2. Get creative with your centerpieces. Fresh flowers are expensive. Instead of using fresh flowers as a centerpiece, think about what else you could use. We were going to have cupcake trees as our centerpieces (These cupcakes would be instead of a big wedding cake). You can also use candles, meaningful framed pictures, or fake flowers.
3. Hire a "new" photographer. You can often find photographers on Craigslist who are looking to build their portfolios. These photographers will offer photography at a fraction of the cost of a "wedding photographer".
4. Consider alternate dates. We were going to get married at Belhurst Castle, which is near my hometown. During the spring and summer dates, there is a minimum charge of $10,000. Yet on March 31, when we were planning our wedding, there was no minimum charge. Many other places offer similar deals.
5. Choose cheaper rings. Don't even get me started on how stupid the "3 months salary" rule for engagement rings is. And platinum isn't really that much better than the other metals. Few people can tell the difference. The only reason I have a diamond engagement ring is because it was passed down to be from my grandmother. And I got a white gold wedding band to match. My husband, on the other hand, was easily influenced by the ring sales ladies who told him that platinum is the best. I mentioned to him that titanium is even more strong, and much cheaper and that's what we got...about a $1000 price difference. Lucky that, too, because he lost his ring...Go for something cheaper and look around online for the best deals.

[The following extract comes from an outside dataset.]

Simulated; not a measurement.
{"formula": "SrPtAuAl5", "space_group": "Imm2", "property": "relaxed structure and formation energy", "method": {"name": "r²SCAN", "program": "dft", "known_error": "On alloys and other crystals with few anions or none in our tests, it missed measured formation enthalpies by 0.05 eV per atom and volumes by 1.5% on average. Its competing phases and elements may have used any of our builds. Put on one zero, their energies agreed within 0.13 meV per atom in nine of ten, but about one magnetic run in fifty ended in another state."}, "notes": ["A learned potential took the relaxation's first steps, and DFT finished it. No distortion of lower symmetry was looked for, except any that an order of spins or orbitals brings, so the crystal may be unstable against one.", "The values with spin–orbit coupling rest on a further run, with no atom moved. All the others leave it out.", "The hull is built from a list of measured and predicted phases of these elements, in the same method. Most of those were relaxed by a learned potential and then loosely by DFT, which in a few left the potential's cell as it was.", "In our tests the cohesive energies of 22 transition metals missed by 0.4 eV per atom on average, and a compound carries its elements' errors in proportion.", "The states at the Fermi level are averaged over about 0.1 eV.", "A label such as Al1 counts that element's sites, in the structure's order.", "The formation energy is relative to fcc Sr (ferromagnetic in r²SCAN, unlike the real metal; the moments lower that metal by about 8 meV per Sr atom), fcc Pt, fcc Au and fcc Al.", "Our list of phases has no other structure of this formula, so none was compared."], "structure": {"cell": {"a": 4.139, "b": 7.418, "c": 10.032}, "sites": [["Sr", "2a", 0, 0, 0], ["Pt", "2b", 0, 0.5, 0.239], ["Au", "2b", 0, 0.5, 0.755], ["Al", "2b", 0, 0.5, 0.0004], ["Al", "4d", 0, 0.1823, 0.6552], ["Al", "4d", 0, 0.1929, 0.3492]], "relaxed_in": "r²SCAN", "before_relaxation": {"source": "a calculated one from the Open Quantum Materials Database", "space_group": "Imm2", "cell": {"a": 4.148, "b": 7.455, "c": 10.072}, "sites": [["Sr", "2a", 0, 0, 0], ["Pt", "2b", 0, 0.5, 0.2403], ["Au", "2b", 0, 0.5, 0.754], ["Al", "2b", 0, 0.5, 0.0005], ["Al", "4d", 0, 0.1832, 0.653], ["Al", "4d", 0, 0.1943, 0.3532]]}}, "values": {"formation_energy_eV_per_atom": -0.696, "energy_above_hull_meV_per_atom": 13, "cohesive_energy_eV_per_atom": 4.3, "band_gap_eV": 0.0, "states_at_fermi_level_per_eV_per_atom": 0.24, "unenhanced_sommerfeld_coefficient_mJ_per_K2_per_mol_of_atoms": 0.58, "density_g_per_cm3": 6.63, "volume_Å3_per_atom": 19.25, "magnetic_order": "none", "formation_energy_with_spin_orbit_eV_per_atom": -0.706, "band_gap_with_spin_orbit_eV": 0.0, "states_at_fermi_level_with_spin_orbit_per_eV_per_atom": 0.24, "dimensions_of_bonding": 3, "is_polar": true, "nearest_neighbours_Å": {"Pt–Al": 2.39, "Au–Al": 2.46, "Sr–Au": 3.29}, "neighbours": {"Sr": "2 Au at 3.29 Å, 2 Pt at 3.34 Å and 14 Al at 3.43 to 3.78 Å", "Pt": "7 Al (1 at 2.39, 2 at 2.53 and 4 at 2.61 Å) and 2 Sr at 3.34 Å", "Au": "7 Al (1 at 2.46, 2 at 2.56 and 4 at 2.69 Å) and 2 Sr at 3.29 Å", "Al1": "1 Pt at 2.39 Å, 1 Au at 2.46 Å (Pt–Al–Au 180°), 8 Al (4 at 2.92 and 4 at 2.94 Å) and 2 Sr at 3.71 Å", "Al2": "1 Au at 2.56 Å, 2 Pt at 2.61 Å, 6 Al at 2.70 to 3.07 Å and 3 Sr (2 at 3.50 and 1 at 3.71 Å)", "Al3": "1 Pt at 2.53 Å, 2 Au at 2.69 Å, 6 Al at 2.86 to 3.07 Å and 3 Sr (2 at 3.43 and 1 at 3.78 Å)"}, "lowest_mixture_of_other_formulas": [{"formula": "Sr2Pt3Al8", "space_group": "P4_2/nmc", "share_of_atoms": 0.406, "formation_energy_eV_per_atom": -0.875, "structure_is_from": "OQMD"}, {"formula": "SrAuAl3", "space_group": "I4mm", "share_of_atoms": 0.312, "formation_energy_eV_per_atom": -0.539, "structure_is_by_analogy": true}, {"formula": "PtAu2Al6", "space_group": "C2/m", "share_of_atoms": 0.281, "formation_energy_eV_per_atom": -0.657, "structure_is_from": "Alexandria"}], "energy_above_that_mixture_meV_per_atom": 13}, "notes_on_the_results": {"notes": ["No moments survive from a start with parallel spins."]}, "run_times": {"relaxation_and_ground_state": ["The learned potential PET-MAD, first guess at the structure, which DFT may not use (8 atoms): 12 s on 4 vCPUs (AMD EPYC).", "r²SCAN single point, 4 runs (8 atoms): from 10 s (288 k-points, light settings) to 19 s (576 k-points) on 4 vCPUs (AMD EPYC), summing to 55 s.", "r²SCAN relaxation (8 atoms, 288 k-points, 4 steps): 9 s on 16 vCPUs (AMD EPYC).", "r²SCAN single point with band energies (8 atoms, 288 k-points, bands at 244 k-points): 15 s on 16 vCPUs (AMD EPYC).", "r²SCAN single point with density of states (8 atoms, 135 k-points, 1,080-point k-mesh for the density of states): 24 s on 4 vCPUs (AMD EPYC).", "r²SCAN+SOC single point with density of states (8 atoms, 135 k-points, 1,080-point k-mesh for the density of states): 25 s on 16 vCPUs (AMD EPYC).", "Together these used 19 vCPU-minutes."]}}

Well, I hope that you've enjoyed reading my tips on when to spend and when to save for your wedding day!

Sunday, July 15, 2007

July Mid-Month Money Pickup

(In case you don't know...the mid-month money pickup is where I let everyone know how much money I've picked up off the ground over the past month.)
This month's total was 99 cents. Not too shabby. Not great either.
The interesting thing is that 3 times I picked up 11 cents, a dime and a penny, from the same general area. It's almost as though someone was intentionally leaving that money there.
Hopefully next month will be better!

Monday, July 9, 2007

Sometimes I Wish We Weren't Frugal

I hate printed toilet paper, but that's what was on sale the other day. I didn't complain too much when my husband put it in the cart. I thought "Well, it's just 24 rolls..."
But the next time we went to the store he threw another set in the cart. He wants to start stocking up on things. Grrrrrr.
Again, I don't complain, because I know that it's cheaper....
But if I had lots of money, I certainly wouldn't scrimp on the toilet paper.